Do these statements agree with the forum thread below about a slow "order by" query? Answer yes or no for each and quote the words of the thread that decide it: (a) The query that omits the order by is said to be very slow. (b) According to the explain, the query with the order by seems to use an Index Scan Backward. (c) James David Smith calls himself an expert.

___ Reading passage

FAQ
I need to get the latest entry of a large table matching a certain criteria.
This is my query:

SELECT * FROM "data" WHERE "data"."fk" = 238496 ORDER BY "data"."id" DESC
LIMIT 1

This query is quite slow. If I do a explain on it, it seems that it uses an
Index Scan Backward.

If I omit the order by on the query:

SELECT * FROM "data" WHERE "data"."fk" = 238496 LIMIT 1

It is very fast. And the explain says that it uses Index scan. This is also
very fast if there aren't any matches. But I've read that I'm not guaranteed
to get the correct match If I do not use a order by, postgres just returns
its fastest possible match. Is this right? But will not the fastest possible
match always be the first match in the index? Is there another way to make
the order by query go faster?

Thanks!

Odd-R.

Search Discussions

  • James David Smith at Jun 29, 2011 at 2:23 pm
    Dear Odd,

    I am only a novice, but from what I understand from your email, you
    want to write a query that selects the newest record from the table
    for a certain set of data? To do this, I would use the MIN () function
    on a column such as 'time_of_entry' or 'order_id' if the 'order_id' is
    a sequence? Perhaps something like the below maybe...? Though my
    construction of the query is probably incorrect - I'm only learning!

    SELECT *
    FROM "data"
    WHERE
    "data"."fk" = '238496'
    AND
    "data"."id" = (SELECT MIN("data"."id")

    Cheers

    James



    On 29 June 2011 14:48, Odd Hogstad wrote:
    I need to get the latest entry of a large table matching a certain criteria.
    This is my query:

    SELECT * FROM "data" WHERE "data"."fk" = 238496 ORDER BY "data"."id" DESC
    LIMIT 1

    This query is quite slow. If I do a explain on it, it seems that it uses an
    Index Scan Backward.

______
___ Source information

Simulation summary

(010) NbWMo₂ surface (#35), thickness t = 9.1 Å
functional: PET-MAD-S 1.6 (machine-learned potential)
surface energy per unit area: 2.89 J m⁻²

Ge₃C (#156)
functional: DFT-PBE
electronic DOS in a window of about ±0.4 eV centered on the Fermi energy: 0.205 states/eV per atom

HfTiSi₂ (#31)
functional: DFT-PBEsol
cell volume per atom: 15.6 Å^3/atom

HfTaS₂Te₂ (#10), isolated sheet, layer count 1
functional: PBE+D3(BJ)
cleaving energy: 0.54 J m⁻²

titanium diantimonide (#140), neutral point defect V_Sb, supercell of 24 atoms, under titanium-rich conditions
functional: DFT (LDA)
remark: doubtful: it includes the strain energy of another functional's geometry
formation energy: 2.01 eV

In₄AlGaP₃As₃ (#8)
functional: DFT-r2SCAN
calculated density: 4.808 g/cm³
mean nearest-neighbour distance: 2.481 angstrom
a: 21.52 angstrom
b: 4.141 angstrom
lattice constant c: 7.182 angstrom
conventional unit cell angle β: 109.5 °

YAuPb (F-43m), (110) surface, 14.3 Å film
functional: WC
electronic DOS in a window of about ±0.2 eV centered on the Fermi energy: 0.387 states/eV per atom

Sc₂TiSiO₇ (#8)
functional: rigid-ion Morse (force field)
highest Gamma-point phonon wavenumber of the calculated cell: 1001 cm^-1
enthalpy of mixing ΔH_mix from the C2/m end members Sc₂Si₂O₇ and Sc₂Ti₂O₇: 6.937 meV/atom

(110) RuFe surface (#221), thickness t = 10.5 Å
functional: LDA (VWN)
remark: doubtful: it includes the strain energy of another functional's geometry
surface energy per unit area: 2.96 J m⁻²

In₂TeSe (#156), isolated sheet, 3 monolayers
functional: DFT-r2SCAN
remark: doubtful
CBM depth below vacuum: 4.55 eV

iron (#139), point defect Ni_Fe, 3.12% Ni doping, +3% biaxial strain in the (001) plane
functional: DFT-PBE
a: 2.914 angstrom
lattice constant c: 2.764 angstrom
mean distance between the dopant and its 14 nearest neighbours: 2.649 angstrom
volume change per atom: 0.563 %

SnPtSe4 (P2/m), Zr substituting for Sn, 1 in 4
functional: r²SCAN+rVV10
remark: doubtful: it includes the strain energy of another functional's geometry
ΔE_sub: -2.49 eV

(010) RhCoAs surface (#62), thickness t = 5.7 Å
functional: DFT-PBE
work function φ: 4.79 eV

ilmenite-type LiNbO3 (R-3), neutral O vacancy, 40-atom cell
functional: DFT-PBEsol
mean outward relaxation of the nearest neighbours around the defect: 0.114 angstrom
largest host-atom relaxation distance: 0.268 angstrom

(110) monoclinic indium germanate surface, thickness t = 10.6 Å
functional: PBEsol+D3
calculated minimum direct band gap: 1.629 eV
experimental value: bulk In2Ge2O7 (C2/m): band gap 4.43 eV

(010) In₄AlSb₅ surface (#8), thickness t = 6.9 Å
functional: vdW-DF-C09
VBM depth below vacuum: 4.64 eV

rock-salt PbSe (Fm-3m)
functional: DFT (LDA)
cell volume per atom: 27.0 Å^3/atom
experimental value: volume 28.71 Å³/atom (diffraction)

(010) nickel monosilicide surface (#59), thickness t = 9.8 Å
functional: LDA (VWN)
remark: doubtful: it includes the strain energy of another functional's geometry
surface energy per unit area: 2.04 J m⁻²

(110) ZrGeTe₄ surface (#36), thickness t = 11.5 Å
functional: DFT-PBE
CBM depth below vacuum: 4.20 eV

RbNaH₂O₂ (#6), point defect Cs_Rb, 1 out of 6
functional: DFT-PBE
calculated largest spacing between adjacent energy levels near the Fermi level: 2.524 eV
calculated energy gap between occupied and unoccupied states: 2.524 eV

WMoTe₄ (#187)
functional: DFT (LDA)
Hill-averaged shear modulus GH: 38.67 GPa
modulus of elasticity (Hill average): 90.57 GPa
elastic modulus C11: 147.0 GPa
elastic modulus C12: 30.46 GPa

strontium nitride fluoride, slab model of the (112̄0) surface, ≈8-Å-thick layer, film plane {110} in the underlying cubic frame, outermost F exchanged for Br
functional: DFT-HSE06
VBM depth below vacuum: 3.23 eV

VGaO₃ (#155)
functional: DFT-PBEsol
net magnetization: 0.40 μB/atom

(100) Sc₃In₂N₅ surface (#12), thickness t = 14.0 Å
functional: DFT-PBE
calculated energy band gap: 0.00 eV

Li2MnO2 (P-3m1), (0001) surface, 15.7 Å film
functional: DFT-PBEsol
maximum spin magnetic moment on a single atom: 4.419 μB

(110) cubic zinc sulfide surface, thickness t = 7.6 Å
functional: DFT-PBE
CBM depth below vacuum: 3.52 eV
experimental value: electron affinity 3.8 eV ((110) face, photoemission ionisation energy minus band gap)

LaSiGeTaO₈ (#119)
functional: SevenNet-l3i5 (machine-learned potential)
formation energy per atom: -2.55 eV per atom

GeCrTe₃ (#148)
functional: PET-OMat-S+D3(BJ) (machine-learned potential)
cell volume per atom: 26.4 Å^3/atom
experimental value: volume 27.36 Å³/atom (270 K, diffraction)

InAlO3 (R3c), (11-20) surface, 10.4 Å film
functional: HSE06@PBE
VBM depth below vacuum: 7.88 eV

BaCdPF (P4/nmm), (100) surface, 6.6 Å film
functional: DFT-r2SCAN
mean nearest-neighbour distance: 2.555 angstrom
film thickness t from the outermost nuclear positions: 4.569 angstrom
smallest interatomic separation: 2.482 angstrom

HfZrN₂S (#8)
functional: DFT-PBEsol
cell volume per atom: 13.8 Å^3/atom

EuCuAs (#194), neutral point defect Cu_As, 24-atom supercell, referenced to the pure elements
functional: MACE-MPA-0 (machine-learned potential)
formation energy: 2.68 eV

______

Task answer =
(a) No: "It is very fast."
(b) Yes: "it seems that it uses an Index Scan Backward."
(c) No: "I am only a novice"